Work instruction: Go line by line through the entries and show those that hold the string "PBEsol".

Records drawn from a dataset:
Calculated properties

| Compound | Symmetry | Case | experiment | Theory | Remark | Volume [Å³ per atom] |
|---|---|---|---|---|---|---|
| Sc3Mn2PtGe3 | Amm2 | no spin | - | r²SCAN | - | 15.9 |
| USi2 | P6/mmm | - | USi2 (I41/amd): volume = 18.14 Å³/atom (diffraction) | PET-OMat-S (machine-learned potential) | doubtful: it relaxed to a cell whose proportions differ from the given one's by over 8% | 16.6 |
| HgScAu | P$\bar{6}$2m | - | - | r²SCAN | - | 20.1 |
| BiNbO$_4$ | Cmc2$_1$ | +0.75% biaxial strain in the (001) plane | unstrained BiNbO4 (P-1): volume = 13.55 Å³/atom (diffraction) | MACE-MPA-0 (machine-learned potential) | - | 14.7 |
| MnFe2Si | P42/mmc | - | MnFe2Si (Fm-3m): volume = 10.92 Å³/atom (diffraction) | PET-OMat-S (machine-learned potential) | - | 10.8 |
| PbCdSn$_2$Se$_4$ | P$\bar{1}$ | - | - | PBEsol | - | 25.8 |
| GdCuAl$_4$Ge$_2$ | R$\bar{3}$m | - | - | r²SCAN | - | 18.9 |
| Y3O2 | R-3m | - | - | OFR2 | - | 17.5 |
| WC-type ZrTe | - | - | volume = 23.68 Å³/atom (diffraction) | PET-OMAD-S (machine-learned potential) | - | 23.4 |
| Co2N | P-31m | - | Co2N (Pnnm): volume = 9.52 Å³/atom (diffraction) | PBEsol | - | 8.7 |
| ZnWO$_4$ | P2/c | - | volume = 11.07 Å³/atom (293 K, diffraction) | r²SCAN | - | 11.0 |
| MgTiN$_2$ | P3m1 | - | - | PBEsol | - | 10.8 |
| NaZnCdInS4 | P1 | - | - | HSE06 | - | 24.5 |
| LaOs2Ga2C | P4/mmm | - | - | r²SCAN+SOC | - | 16.2 |
| MnIrNiAl | Pmmm | - | - | HSE06 | doubtful: it relaxed to a cell whose proportions differ from the given one's by over 8% | 13.3 |
| Cd$_4$S$_2$SeTe | P3m1 | -3% uniaxial strain along [0001] | - | LDA | - | 27.1 |
| BTe$_3$O$_3$F$_{15}$ | P6$_3$/m | -1.5% biaxial strain in the (0001) plane | unstrained BTe3O3F15 (P63/m): volume = 15.40 Å³/atom (diffraction) | rVV10 | - | 14.0 |
| Pd2In3 | P-3m1 | - | - | r²SCAN | - | 20.1 |
| ZrCuAl | Imma | - | - | EAM (force field) | - | 16.4 |
| C$_{15}$Bi$_2$O$_{15}$W$_3$ | P$\bar{1}$ | at 2 GPa | C15Bi2O15W3 (P-1) at ambient pressure: volume = 17.61 Å³/atom (diffraction) | r²SCAN+rVV10 | - | 14.9 |
| Y$_2$AlBN$_4$ | P$\bar{6}$m2 | - | - | PBEsol | - | 14.0 |
| ZrRuSi | P$\bar{6}$2m | - | volume = 15.78 Å³/atom (diffraction) | MS-B86bl | - | 15.9 |
| FePt$_3$Mg$_2$ | P4/mmm | - | - | r²SCAN | - | 15.1 |
| ZnHfO3 | R-3 | - | - | r²SCANh | - | 11.4 |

Exercise solution:
| PbCdSn$_2$Se$_4$ | P$\bar{1}$ | - | - | PBEsol | - | 25.8 |
| Co2N | P-31m | - | Co2N (Pnnm): volume = 9.52 Å³/atom (diffraction) | PBEsol | - | 8.7 |
| MgTiN$_2$ | P3m1 | - | - | PBEsol | - | 10.8 |
| Y$_2$AlBN$_4$ | P$\bar{6}$m2 | - | - | PBEsol | - | 14.0 |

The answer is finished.